Beautiful design but imagine a slightly thicker wedge shape (or overall) with an easy-to-remove back and maybe 2-4 m.2 slots inside, so one could start with any amount of storage they like and upgrade to however much more they want/need over time... not at Apple exploitive SSD pricing 3-5X ABOVE market but using off-the-shelf m.2 sticks like the vast larger world of PCs can do.
Keep the M-series storage option too for anyone wanting to make a case of "fastest" or some special ability of Apple SSD vs. commodity SSD. Then users who believe could get the overall system installed on 256GB to 8TB Apple SSD (and pay way, wayyyyyyyyyy up for any upgrades that way) AND have up to enormous, additional storage "hidden" inside what might be imagined as a big MBair (wedge design) on a stick.
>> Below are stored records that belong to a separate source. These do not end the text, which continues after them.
crystal  case  method  remark  P⊥(mid-film)/P⊥(bulk) [%]
a shorted capacitor of polar (Pca21) Hf0.5Zr0.5O2 (001) between Si-ended CoSi2(001) electrodes  8 cation planes thick, ordered alloy, fluorite-type CoSi2 strained to fit the film, abrupt single-domain model, polarization counted from cubic fluorite, with 1 O removed for each outermost cation at its top interface, polarized toward the top interface  r2SCAN+rVV10  not checked against measurements; the electrode is strained by up to 5.1%  82
a shorted capacitor of polar (Pca21) Hf0.5Zr0.5O2 (001) between Mo(110) electrodes  8 cation planes thick, ordered alloy, bcc Mo strained to fit the film, abrupt single-domain model, polarization counted from cubic fluorite, with W in place of all the outermost cations and 1 O added for each outermost cation at its top interface, polarized toward the top interface  r2SCAN+rVV10  not checked against measurements  99
polar Pca2_1 Hf0.5Zr0.5O2(001) slab between the Ti faces of two TiN(111) electrodes shorted together  8 cation planes thick, ordered alloy, rock-salt TiN strained to fit the film, abrupt single-domain model, polarization counted from cubic fluorite, with 1 O added for each outermost cation at its top interface, polarized toward the top interface  r2SCAN+rVV10  not checked against measurements; a band edge is near the Fermi level in r2SCAN+rVV10, so carriers may spill into the film  89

1. AlIrZr (P$\bar{6}$2m), constrained to the ZrIrSn lattice: HSE electronic density of states near the Fermi level (within about 0.2 eV) 0.500 states/eV per atom
2. MgCdCo2Ni2In2 (P-4m2), at 2 GPa: GGA-PBEsol magnetization M 0.11 μB per atom
3. Al$_2$As$_3$Ga$_2$N (P$\bar{4}$m2): TM volume per atom 19.4 A^3/atom
4. CoCu$_3$ (Cmcm), moments aligned in the same direction: GGA-PBEsol calculated band gap 0.00 eV
5. AgHfRhSn (F$\bar{4}$3m), constrained to the TiRhAgSn lattice: BLYP electronic density of states near the Fermi level (within about 0.2 eV) 0.341 states/eV per atom, average Fermi velocity 3.287 10⁵ m/s
6. SnTaSTe3 (P3m1): DFT-LDA electronic density of states near the Fermi level (within about 0.2 eV) 0.856 states/eV per atom
7. AsFeMn$_2$ (F$\bar{4}$3m), -1% uniaxial strain parallel to [111]: GGA-PBEsol volume per atom 11.1 A^3/atom
8. PtTa$_8$ (I4/mmm): WC electronic density of states near the Fermi level (within about 0.2 eV) 0.768 states/eV per atom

First-principles data

orthorhombic ordered YTa0.5Nb0.5O4 (C222) | PBE (remark: doubtful: it includes the strain energy of another functional's geometry) | mixing energy relative to YNbO4 and YTaO4 in the I-4m2 structure 0.301 meV/atom
orthorhombic MoTi (Cmmm), (010) facet, 11.7 Å thick film | PBE | avg. NN distance rNN 2.680 Å | film thickness measured between the outermost atomic centers 9.316 Å | shortest interatomic distance 2.676 Å
hexagonal IrMn3 (P63/mmc), (10-10) facet, 8.8 Å thick film | revPBE (remark: doubtful) | N(E) within ~0.2 eV of EF 0.981 states/eV per atom
orthorhombic AsGa3Sb2 (Imm2), (010) facet, 12.9 Å thick film | PBE | avg. NN distance rNN 2.561 Å | film thickness measured between the outermost atomic centers 11.23 Å | shortest interatomic distance 2.474 Å
cubic InN (F-43m), (110) facet, 14.3 Å thick film | RPBE | conduction band minimum below the vacuum level 4.7 eV; vs measured: InN (P63mc): electron affinity 5.8 eV
hexagonal MoNbSe2Te2 (P-6m2), vanadium incorporated on the Nb sublattice, dopant: V, 25% | PBE+D3(BJ) (remark: doubtful) | N(E) within ~0.4 eV of EF 0.459 states/eV per atom | spin polarization ratio near the Fermi energy -13.01 %
body-centered cubic Li, (110) facet, 4.9 Å thick film | PBEsol | avg. NN distance rNN 2.842 Å | film thickness measured between the outermost atomic centers 2.264 Å | shortest interatomic distance 2.842 Å
rhombohedral ordered Na0.75Li0.25Br0.75Cl0.25 (R3m) | PBE | average electron effective mass 0.43 mₑ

Computed values

ordered Zn0.5Hg0.5Se0.5Te0.5 (P3m1)
functional: PBE
volume: 30 Å3/atom

fcc Ca (Fm-3m), -1% uniaxial strain along [001]
functional: SevenNet-0 (machine-learned potential)
E(ε) − E(0): 0.159 meV/atom
σ (uniaxial, tension positive): -0.120 GPa

NiCuAl2 (P4/mmm), +3% equibiaxial strain in (001)
functional: PET-OMAD-S (machine-learned potential)
remark: without LO-TO splitting
ω_max(Γ): 378 cm^-1

NbTiSiGe (Pmmm), in the ZrTiSiGe lattice
functional: PBE
remark: doubtful
average vF: 4.210 10⁵ m/s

Bonus to this: almost certainly no "unexpected ejections" for SSDs that are directly connected to the board... unlike the joy of that with some- but not all- external SSDs and HDDs we attach externally to any Mac since about Big Sur.
Yes, that wouldn't be a "shareholders rejoice!" bit of engineering but I have to think customers would go nuts for it. Long ago, a Jobsian Apple made an early iMac design with a plastic/acrylic white case, easily removed as one whole piece to not show any panels or visible screws, making accessing (& upgrading) the HDD easy enough for anyone to do it. Here's that oldie (fattened up more than this concept by it also building in an optical disc player and heat management to keep them ancient PowerPC chips cool enough)...
Imagine
THIS iMac "wedge" concept with a bit of that kind of thinking... through a
consumer instead of a shareholders lens.
And while this hypothetical, customers-first Apple engineering creation is being hatched, put a
standardized input or
two on it so that when the Mac guts obsolete it as a Mac, it could easily be repurposed as a monitor for the remainder of the screen life... again, like a Jobsian iMac as late as about 2010-11. Then, consumers would not be buying an overall "throw baby out with the bathwater" device when any one part conks or Apple decides to conk it by vintaging. Yes, that would be ANOTHER disappointment at the all-important "shareholders rejoice!" while jacking up the value proposition of the product for consumers. But maybe a more customer-focused Mac would sell in higher
volume, making a little less profit per unit sold but more total profit on volume... so that shareholders could rejoice too.
But what do I know? I'm just an Apple
consumer. Why care about me when there's shareholders to delight?